15.3.1 Voluntary interviews
The majority of interviews are conducted without the witness being subject to legal compulsion. In other words, the witness is interviewed as a volunteer. While being interviewed voluntarily may seem attractive in that it suggests a co-operative attitude toward law enforcement, the record of the voluntary interview (including any admissions made by the witness) could be used in evidence against the witness in subsequent legal proceedings. In criminal proceedings, this risk increases if the witness has received legal advice prior to the interview, because it becomes less likely that a court would use its discretionary power to exclude the interview.
If there is a risk, however remote, that the witness will self-incriminate in the interview, it is unlikely to be in the witness’s interests to attend voluntarily. In these circumstances, being compelled to attend the interview is likely to be advantageous.

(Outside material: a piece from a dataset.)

DFT results

chalcopyrite MgSiAs2 (I-42d), temperature: 300, mass of: Mg, mass: 112.4 / Boltzmann equation in PBEsol, with Mg's mass set to 112.4 / mean lattice thermal conductivity at 300 K by the Boltzmann equation in PBEsol, with one element's mass changed: 6.66 W/(m K) / lattice thermal conductivity in its best direction at 300 K by the Boltzmann equation in PBEsol, with one element's mass changed: 6.98 W/(m K) / lattice thermal conductivity in its worst direction at 300 K by the Boltzmann equation in PBEsol, with one element's mass changed: 6.04 W/(m K) / ratio of the best direction's lattice thermal conductivity to the worst's at 300 K by the Boltzmann equation in PBEsol, with one element's mass changed: 1.16 / mean lattice thermal conductivity with one isotope of each element at 300 K by the Boltzmann equation in PBEsol, with one element's mass changed: 6.90 W/(m K) / mean width of the phonons, as a share of their frequency, at 300 K by the Boltzmann equation in PBEsol, with one element's mass changed: 0.92 %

15.3.2 Compulsory interviews
Where a witness owes a duty of confidentiality to another party concerning the subject of the investigation, or is concerned about the potential use of the interview record against him or her in subsequent proceedings, the witness will ordinarily refuse to attend the interview voluntarily. In some circumstances, the witness can be compelled to attend and answer questions under statutory powers available to all major investigators, including HM Revenue and Customs, the FCA, the Serious Fraud Office (SFO) and the police. Where this compulsory power is used, the witness is protected from civil suit for breach of confidence. Moreover, the answers given cannot be used in evidence in criminal proceedings against the witness – an important protection that is not available in a voluntary interview.
There are two exceptions to this latter protection: first, where criminal proceedings are brought in respect of false or misleading statements made during the course of the interview; second, where the witness, who later becomes a defendant, advances a different version of events in subsequent proceedings.
The role of the lawyer in compulsory interviews is similar to the role in the interview of an employee in a corporate internal investigation.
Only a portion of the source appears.